NEW YORK — Prosecutors dropped charges Wednesday against a New York man who spent 22 years in prison for a double killing before new witnesses came forward and his conviction was overturned.
The decision came after a judge had already overturned Calvin Buari’s conviction and freed him in May. Newfound witnesses said Buari wasn’t the man who shot two men in a parked car on a Bronx corner in 1992.
The Bronx district attorney’s office initially pledged to appeal and retry the case if necessary, so Buari had remained under indictment until prosecutors abandoned the case Wednesday, saying they couldn’t prove it.
“That was the best news I could ever hear,” Buari, 47, said by phone. “I can finally now put that behind me. … Now I can just move forward with my life.”
Meanwhile, a podcast about his case is scheduled for release March 28.
Elijah and Salhaddin Harris, who were brothers, were shot to death as they ate a takeout dinner in their car Sept. 10, 1992.
Buari was a crack cocaine distributor in the area; he has said he was “very immature” at the time. Authorities blamed him for a spasm of bloodshed there, with then-DA Robert Johnson saying residents “had every reason to fear for their safety as long as he was free.”
Buari, who denied involvement in Harrises’ deaths and says he was framed by drug-world rivals, was convicted in 1995. He was sentenced to 50 years to life in prison.
After Buari’s lawyers and family publicized his exoneration effort in recent years, new witnesses came forward. Two told a court last year they saw another man commit the shooting. A third said Buari was chatting with her down the block when the gunfire rang out.
“Each of these witnesses testified with sincerity, and remorse, at what they perceived to be a miscarriage of justice,” Bronx state Supreme Court Justice Eugene Oliver wrote in overturning Buari’s conviction last year and ordering a new trial.
Also, prosecutors’ key witness later confessed to the crime himself, then recanted, then recently said Buari wasn’t the gunman.
That witness has never been charged in the Harris brothers’ deaths but would be fair game for Buari to discuss at a retrial, the judge wrote.
DA spokeswoman Patrice O’Shaughnessy said prosecutors ultimately determined they would be “unable to meet our burden of proof at trial.”
Buari’s lawyer, Oscar Michelen, called the decision “long, long overdue.”

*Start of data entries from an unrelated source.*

Relaxed structures: I4/mcm W2B(001) on I4/mmm Sr4As2O(001)

4 cells of W2B(001) on 5 of Sr4As2O(001), with [100] along [2-10]; the film is strained by −2.4% and −2.4% in the plane and +2.4% along its normal. The learned potential PET-MAD placed the film on the substrate, for up to three pairs of terminations. DFT then relaxed up to 6 Å on each side of the interface, with the rest of the substrate held and the rest of the film rigid, and the same atoms of each slab alone.

The strained slab of I4/mcm W2B(001) alone (40 B and 80 W atoms), relaxed in r2SCAN+rVV10:
120
Lattice="4.8388 9.6777 0 -9.6777 4.8388 0 0 0 24" pbc="T T F"
B -2.483 2.394 6.775
B 1.146 3.604 6.78
B -7.322 4.814 6.775
B -3.693 6.023 6.78
B -0.064 7.233 6.775
B 3.565 8.443 6.78
B -4.903 9.653 6.775
B -1.274 10.862 6.78
W -4.482 2.354 7.583
W -0.484 2.434 7.583
W -2.523 4.393 7.584
W -9.321 4.774 7.583
W -5.323 4.853 7.583
W -0.024 5.234 7.583
W -7.362 6.813 7.584
W -2.063 7.193 7.583
W 1.935 7.272 7.583
W -4.863 7.654 7.583
W -0.104 9.232 7.584
W -6.902 9.613 7.583
W -2.904 9.692 7.583
W 2.395 10.073 7.583
W -4.942 11.651 7.584
W -2.444 12.492 7.583
B 1.145 3.604 8.749
B -3.693 6.023 8.749
B 3.565 8.443 8.749
B -1.274 10.862 8.749
B -2.483 2.394 8.831
B -7.322 4.813 8.831
B -0.064 7.233 8.831
B -4.903 9.652 8.831
W -1.317 0.737 9.984
W -6.156 3.157 9.984
W -0.827 3.561 9.984
W -3.65 4.051 9.985
W 1.102 5.576 9.984
W -5.666 5.98 9.984
W -1.721 6.067 9.985
W -8.489 6.47 9.985
W -3.737 7.995 9.984
W 1.593 8.4 9.984
W -6.56 8.486 9.985
W -1.23 8.89 9.985
W -3.246 10.819 9.984
W 0.698 10.906 9.985
W -6.069 11.309 9.985
W -4.14 13.325 9.984
B -2.484 2.395 11.106
B -7.323 4.814 11.106
B -0.064 7.234 11.106
B -4.903 9.653 11.106
B 1.146 3.603 11.347
B -3.693 6.023 11.347
B 3.565 8.442 11.347
B -1.274 10.862 11.347
W -4.422 2.387 12.416
W -0.546 2.399 12.414
W -2.488 4.332 12.418
W -9.261 4.807 12.416
W -5.385 4.818 12.414
W -0.059 5.295 12.415
W -7.327 6.752 12.418
W -2.002 7.226 12.416
W 1.874 7.238 12.414
W -4.897 7.715 12.415
W -0.069 9.171 12.418
W -6.841 9.646 12.416
W -2.965 9.657 12.414
W 2.361 10.134 12.415
W -4.908 11.591 12.418
W -2.478 12.553 12.415
B 1.147 3.601 13.441
B -3.692 6.021 13.441
B 3.566 8.44 13.441
B -1.273 10.86 13.441
B -2.483 2.391 13.821
B -7.322 4.81 13.821
B -0.064 7.23 13.821
B -4.903 9.649 13.821
W -1.292 0.699 14.846
W -6.13 3.118 14.846
W -0.791 3.585 14.84
W -3.676 4.085 14.843
W 1.128 5.537 14.846
W -5.629 6.004 14.84
W -1.757 6.039 14.845
W -8.515 6.505 14.843
W -3.711 7.957 14.846
W 1.629 8.424 14.84
W -6.596 8.459 14.845
W -1.256 8.924 14.843
W -3.21 10.843 14.84
W 0.662 10.878 14.845
W -6.095 11.343 14.843
W -4.176 13.297 14.845
B -2.483 2.392 15.867
B -7.322 4.811 15.867
B -0.064 7.23 15.867
B -4.903 9.65 15.867
B 1.143 3.6 16.307
B -3.696 6.019 16.307
B 3.562 8.438 16.307
B -1.277 10.858 16.307
W -4.367 2.379 17.206
W -0.596 2.4 17.199
W -2.494 4.273 17.206
W -9.206 4.799 17.206
W -5.435 4.819 17.199
W -0.056 5.346 17.205
W -7.333 6.692 17.206
W -1.948 7.218 17.206
W 1.823 7.238 17.199
W -4.895 7.766 17.205
W -0.075 9.112 17.206
W -6.787 9.638 17.206
W -3.015 9.658 17.199
W 2.364 10.185 17.205
W -4.914 11.531 17.206
W -2.475 12.605 17.205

The podcast , “Empire on Blood,” follows the case through the lens of journalist Steve Fishman, known for his interviews with imprisoned fraudster Bernard Madoff.
Since Buari’s release, he has started a business transporting inmates’ relatives to prison for visits. He also has been working with an auto detailing shop and aims to open a restaurant, he said.
“I’ve just been focusing on putting my best foot forward,” he said.